# Simple Linear Regression

For simple linear regression we follow the conventions below.

## Observations and Estimates

The Forecasting library uses as input data observations for the independent variable and the dependent variable. It provides estimates for the coefficients of the simple linear regression line.

 $$N$$ number of observations $$x_i, i \in \{1\ldots N\}$$ observations of the independent variable $$y_i, i \in \{1\ldots N\}$$ observations of the dependent variable $$\bar{x}=(1/N)\sum_{i=1}^{N}x_{i}$$ average of the independent observations $$\bar{y}=(1/N)\sum_{i=1}^{N}y_{i}$$ average of the dependent observations $$\hat{y}_i, i \in \{1\ldots N\}$$ predictions of the dependent variable $$\beta_{0}, \beta_{1}$$ coefficients of the linear relationship (random) $$\hat{\beta}_{0}, \hat{\beta}_{1}$$ coefficients of the linear regression line (estimates) $$e_i, i \in \{1\ldots N\}$$ error (residual) for observation data points

## Linear Relationship

The linear relationship between $$x_i$$ and $$y_i$$ is modeled by the equation:

$y_i = \beta_{0} + \beta_{1}x_i + \epsilon_i$

where $$\epsilon_i$$ is an error term which averages out to 0 for every $$i$$.

## Linear Regression

The random $$\beta_{0}$$ and $$\beta_{1}$$ are estimated by $$\hat{\beta}_{0}$$ and $$\hat{\beta}_{1}$$, such that the prediction for $$y_i$$ is given by the equation:

(1)$\hat{y}_i = \hat{\beta}_{0} + \hat{\beta_{1}}x_i$

So, the predictions based on simple linear regression corresponding to the observation data points $$(x_i,y_i)$$ are provided in $$\hat{y}_i, i \in \{1\ldots N\}$$.

## Residuals

The error (residual) $$e_i$$ for the data point $$i$$ is the difference between the observed $$y_i$$ and the predicted $$\hat{y}_i$$, so $$e_i = y_i - \hat{\beta}_0 - \hat{\beta}_1x_i$$. In order to obtain the residuals, the user will need to provide a one-dimensional parameter declared over the set of observations.

## Variation Components

Given the values of the observations, the estimates, and the residuals, several components of variation can be computed, such as sum of squares total = SST, sum of squares error = SSE, and sum of squares regression = SSR, which are defined as follows:

$SST = \sum_{i=1}^{N}(y_i - \bar{y})^2$
$SSE = \sum_{i=1}^{N}(y_i - \hat{y}_i)^2 = \sum_{i=1}^{N}e_i^2$
$SSR = \sum_{i=1}^{N}(\hat{y}_i - \bar{y})^2$

These components of variation satisfy the relation $$SST = SSE + SSR$$.

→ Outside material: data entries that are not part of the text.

{"compound": "hexagonal Ba2Cu15O7", "space_group": "No. 189", "method": "ML-r2SCAN+rVV10", "plasma energy [eV]": 1.6}
{"compound": "Ca9CoNi2Sb6Pd9", "space_group": "P4/mmm", "method": "ML-r²SCAN", "plasma energy [eV]": 2.9}
{"compound": "ScHf2B6", "space_group": "P6/mmm", "method": "ML-r²SCAN", "plasma energy [eV]": 5.3}
{"compound": "monoclinic TiZn11Al", "space_group": "No. 12", "method": "ML-r²SCAN", "plasma energy [eV]": 4.3}
{"compound": "BaGa2Ge2", "space_group": "P3", "method": "ML-r²SCAN", "plasma energy [eV]": 1.6}
{"compound": "Zr10Zn7Cu4Au", "space_group": "F222", "method": "ML-r²SCAN", "plasma energy [eV]": 2.2}
{"compound": "hexagonal TmIrZn", "space_group": "No. 189", "method": "ML-r²SCAN", "ħω_p (r²SCAN) [eV]": 3.6}
{"compound": "tetragonal TiW4Si10", "space_group": "No. 139", "method": "ML-r²SCAN", "plasma energy [eV]": 2.9}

Furthermore, it is also possible to compute the coefficient of determination = $$R^2$$, the sample linear correlation = $$r_{xy}$$, and the standard error of the estimate = $$s_e$$, which are defined as follows:

$R^2 = \frac{SSR}{SST}$
$\begin{split}r_{xy} = \left\{ \begin{array}{ll} +\sqrt{R^2} & \textrm{ if } \hat{\beta}_1 \geq 0 \\ -\sqrt{R^2} & \textrm{ if } \hat{\beta}_1 \leq 0 \end{array} \right.\end{split}$
$s_e = \sqrt{\frac{SSE}{N-2}}$

## Predeclared Index vcs

The linear regression functions return the values of the line coefficients in a parameter declared over the index forecasting::co declared as follows:

Set LRcoeffSet{
Index: co;
Definition: {
data {
0,      ! Intercept Coefficient of Regression Line
1       ! Slope Coefficient of Regression Line
}
}
}


Whenever one of the linear regression functions communicates back components of variations, it uses identifiers declared over the index forecasting::vcs declared as follows:

Set VariationCompSet {
Index: vcs;
Definition: {
data {
SST,       ! Sum of Squares Total
SSE,       ! Sum of Squares Error
SSR,       ! Sum of Squares Regression
Rsquare,   ! Coefficient of Determination
MultipleR, ! Sample Linear Correlation Rxy
Se         ! Standard Error
}
}
}


In order to obtain the variation components, the user will need to provide a parameter indexed over forecasting::vcs to the linear regression functions.